Christ does not mean for us to read Galatians or any of Paul’s letters as mere human documents, but as the words of the LORD. Indeed Peter defined Paul’s letters as “Scripture” (2 Pet. 3:16).
Galatia
Galatians 1:2b
To the churches in Galatia.
Paul writes to churches that he had planted in his first missionary journey in AD 48–49 to (what would be later recognised as) the Roman province of Galatia: the churches of Pisidian Antioch, Iconium, Lystra, and Derbe in the southern part of Asia Minor.

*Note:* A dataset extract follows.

Computed values

Compound; Symmetry; System; Method; Remark; Result
wurtzite BeO; No. 186; B interstitial; r²SCAN; the guest may have taken a host atom's site; Bader charge on B for defect charge state q = +3 2.42 e
O2 adsorbed on silanol-terminated α-cristobalite SiO2(101), 4.9 single (non-geminal) silanols per nm²; -; coverage 0.61 per nm², intact; rev-vdW-DF2//r²SCAN+rVV10; the same calculation in r2SCAN+rVV10 missed its lab check; binding energy to the surface (negative if bound) -0.12 eV
solution-phase equilibrium C3H2O4²⁻ + [Mn(H2O)6]²⁺ ⇌ [Mn(C3H2O4)(H2O)4]⁰ + 2 H2O (solvent: water); -; ligand, in any protonation state: malonate; LC-ωPBE-D3(BJ)/SMD//B3LYP-D4 with no outer waters; "the same calculation in ωB97M-V/SMD missed its lab check; the method's mean absolute error on like measurements is 8.8 log units"; lg K for complex formation at 25 °C 12.8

The region was named for the Gauls, a Celtic people who settled there centuries before, as well as in France and the British Isles, and whose descendants today speak the Celtic languages of Irish and Scottish Gaelic, Welsh, Manx, and Breton.
In Galatians 2:11–12 Paul describes misguided teachers from Jerusalem, he calls them “the circumcision group”, urging Christians in Antioch to return to Jewish ceremonial law. Luke describes the same damaging visit in Acts 15:1, which precipitated the Jerusalem Council of 49–50, just before Paul’s second missionary journey. This dates Galatians to just prior to the Council and puts it among the earliest New Testament documents.
Paul will sharply refute the poisonous teaching of the Jerusalem teachers: that Christians are saved by faith in Jesus and by keeping the Jewish ceremonial laws, of which circumcision was primary. The Galatian Christians were abandoning the Gospel the Apostle had proclaimed to them and their salvation was threatened.